ABSTRACT

Today’s complex and diverse architectural features require applying nontrivial optimization strategies on scientific codes to achieve high performance.

As a result, programmers usually have to spend significant time and energy in rewriting and tuning their codes. Furthermore, a code that performs well on one platform often faces bottlenecks on another; therefore, the tuning process must be largely repeated to move from one computing platform to another. Recently, there has been a growing interest in developing empirical auto-tuning software that help programmers manage this tedious process of tuning and porting their codes.

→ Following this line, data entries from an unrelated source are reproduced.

Computed values

Task: estimate the DFT-PBE result for intermetallic TaRu2Al (P4/mmm) (-1.5% [100] uniaxial strain).
Answer: electronic DOS in a window of about ±0.2 eV centered on the Fermi energy 0.248 states/eV per atom, ⟨vF⟩ 4.686 10⁵ m/s, elastic strain energy 3.733 meV per atom and stress along the uniaxial loading direction (positive for tension) -5.099 GPa

Task: estimate the SevenNet-0 (machine-learned potential) result for strontium calcium niobium oxide (SrCaNb2O6) (P4/mmm).
Answer: G_Hill 62.38 GPa, E_VRH 167.6 GPa, elastic stiffness constant C11 331.6 GPa, elastic stiffness constant C12 101.3 GPa, elastic stiffness constant C13 101.3 GPa and elastic stiffness constant C33 336.1 GPa

Q: What does DFT (r2SCAN) give for barium titanium tin oxide (Ba2TiSnO6) (P4/mmm) (+2.4% [001] uniaxial strain)?
A: The lattice constant a is 5.711 Å, the unit-cell edge length c is 4.176 Å, the calculated density is 6.549 g/cc, the average nearest-neighbour interatomic distance is 2.180 Å, the minimum first-shell coordination distance d_min of Ti is 1.968 Å and the longest Ti bond length in the first coordination shell is 2.088 Å.

Q: What does DFT (r2SCAN) give for ordered GaP0.2As0.8 (Cm)?
A: The harmonic average of the effective mass of holes over crystal directions is 0.142 m_0.

Q: What does DFT-PBEsol give for intermetallic FeCoNi2 (Fm-3m)?
A: The mean atomic volume is 10.8 Å³/atom.

Task: estimate the LAK result for indium manganese bromide (InMnBr3) (R3m) (remark: not the ground state).
Answer: net magnetic moment μ 1.00 μ_B/atom

Task: estimate the DFT-PBE result for intermetallic In10GaPb (C2).
Answer: average nearest-neighbor distance at the 12-coordinate Pb site 3.441 Å

Task: estimate the DFT-PBE result for Li4AgI5 (I4/mmm).
Answer: harmonic average of the effective mass of holes over crystal directions 0.454 m_0

Q: What does PW91 give for rutile (O2Ti) (+0.75% [100]/[001] shear strain) (remark: doubtful)?
A: The CBM effective mass is 0.82 m_0.
Experimentally, unstrained O2Ti (anatase, I41/amd) has an electron mass of 1 m_e (smallest effective mass, slightly oxygen-deficient).

Task: estimate the HSE06@PBE result for ordered Cd0.75Zn0.25Se (P3m1) (under biaxial strain of -0.75% in the (0001) plane).
Answer: calculated smallest direct gap 1.489 eV

Task: estimate the r2SCAN+D3(BJ) result for bismuth sulfide (BiS2) (Pa-3).
Answer: mean atomic volume 25.1 Å³/atom

Q: What does DFT-PBEsol give for ordered Sn0.25Si0.75O2 (C2/m) (atomic ordering with C2/m symmetry)?
A: The total energy with respect to the P2/m-ordered phase is -8.746 meV per atom.

Q: What does DFT-PBEsol give for potassium palladium oxide (KPd2O3) (R-3m)?
A: The formation energy from the elements is -0.88 eV per atom.

Task: estimate the DFT (r2SCAN) result for lead hafnium oxide (PbHfO3) (Amm2) (under biaxial strain of +2.4% in the (100) plane).
Answer: harmonic average of the effective mass of holes over crystal directions 0.601 m_0 and avg. in-plane stress (+ = tension) 5.783 GPa

Q: What does DFT (r2SCAN) give for strontium calcium hafnium oxide (SrCaHf2O6) (P4mm) (fixed SrCaTi2O6 cell)?
A: The average nearest-neighbour interatomic distance is 2.057 Å and the average nearest-neighbor distance at the 6-coordinate Hf site is 1.949 Å.

Task: estimate the PBE+D3(BJ) result for Ga4SSe2Te (P3m1) (P3m1-type order, 25% pairs of dissimilar atoms).
Answer: mean atomic volume 25.1 Å³/atom

Task: estimate the DFT (LDA) result for scandium niobium oxide (ScNbO4) (P-4m2).
Answer: mean atomic volume 10.1 Å³/atom

Task: estimate the LAK result for nickel lead sulfide (NiPbS2) (P-3m1).
Answer: electronic DOS in a window of about ±0.2 eV centered on the Fermi energy 0.603 states/eV per atom and ⟨vF⟩ 4.105 10⁵ m/s

Task: estimate the HSE06@PBE result for vacancy-ordered double perovskite Cl6Cs2Pt (Fm-3m) (under biaxial strain of -1.5% in the (001) plane).
Answer: calculated smallest direct gap 3.329 eV
As measured, unstrained Cl6Cs2Pt (Fm-3m) has an optical gap of 2.16 eV (powder).

Task: estimate the DFT (r2SCAN) result for YScInN3 (C2/m) (at 8 GPa).
Answer: lattice constant a 10.30 Å, length of lattice vector b 4.659 Å, unit-cell edge length c 6.595 Å, calculated density 6.440 g/cc, average nearest-neighbour interatomic distance 2.267 Å and minimum first-shell coordination distance d_min of Sc 2.222 Å

Task: estimate the DFT-PBEsol result for MgZnSnO4 (Imma) (at 1.5 GPa) (remark: doubtful).
Answer: harmonic average of the effective mass of holes over crystal directions 1.544 m_0

Task: estimate the PBEsol0 result for BiSb5Te6 (P3m1) (remark: doubtful: the step to a band edge, which was taken from another method's bands, may not hold here).
Answer: calculated E_gap 0.64 eV

Task: estimate the MACE-MPA-0 (machine-learned potential) result for Cd2S3Se3Sn4 (P2/m) (remark: without LO-TO splitting).
Answer: highest-frequency Γ mode without LO–TO splitting 193 cm-1

Q: What does DFT-PBEsol give for BaZnCO3F2 (P63/m) (-1.5% biaxial strain in the (10-10) plane) (remark: doubtful)?
A: The harmonic average of the effective mass of holes over crystal directions is 6.974 m_0.

Task: estimate the PET-OMat-S (machine-learned potential) result for CHf2N (C2/m) (atomic ordering with R-3m symmetry).
Answer: total energy with respect to the C2/m-ordered phase -6.594 meV per atom

Task: estimate the DFT (r2SCAN) result for ordered W0.5Mo0.5N (Cc) (under biaxial strain of +1.5% in the (010) plane).
Answer: longest Mo bond length in the first coordination shell 2.270 Å and strain perpendicular to the (010) plane -1.266 %

Q: What does PET-OMat-S (machine-learned potential) give for zinc tin sulfide (ZnSnS2) (R-3m)?
A: The incompressibility is 66 GPa.

Task: estimate the DFT-PBE result for intermetallic NiIr2Sn2 (I4_1/amd).
Answer: lattice constant a 3.951 Å and unit-cell edge length c 22.49 Å

Task: estimate the DFT-PBE result for Au2MnGeS4 (I-42m).
Answer: electronic DOS in a window of about ±0.2 eV centered on the Fermi energy 0.109 states/eV per atom, spin polarisation of the electronic states near the Fermi level 23.86 % and maximum atom-resolved spin moment 4.494 μ_B

Q: What does WC give for magnesium nickel oxide (MgNi2O4) (Fd-3m)?
A: The electronic DOS in a window of about ±0.4 eV centered on the Fermi energy is 0.528 states/eV per atom, the spin polarisation of the electronic states near the Fermi level is 92.09 % and the maximum atom-resolved spin moment is 0.792 μ_B.

Q: What does DFT (LDA) give for zirconium molybdenum nitride (ZrMoN2) (P-3m1)?
A: The formation energy from the elements is -1.30 eV per atom.

Q: What does RPBE give for potassium yttrium hafnium oxide (KYHf2O6) (Amm2) (fixed KLaHf2O6 cell)?
A: The harmonic average of the effective mass of holes over crystal directions is 1.681 m_0.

Empirical auto-tuning software can be broadly grouped into three categories: (1) compiler-based auto-tuners that automatically generate and search a set of alternative implementations of a computation [90, 149, 388]; (2) application-level auto-tuners that automate empirical search across a set of parameter values proposed by the application programmer [93,259]; and, (3) run-time auto-tuners that automate on-the-fly adaptation of application-level and architecture-specific parameters to react to the changing conditions of the system that executes the application [83,345]. What is common across all these different categories of auto-tuners is the need to search a range of possible configurations to identify one that performs comparably to the best-performing solution. The resulting search space of alternative configurations can be very complex and prohibitively large. Therefore, a key challenge for auto-tuners, especially as we expand the scope of their capabilities, involves scalable search among alternative implementations.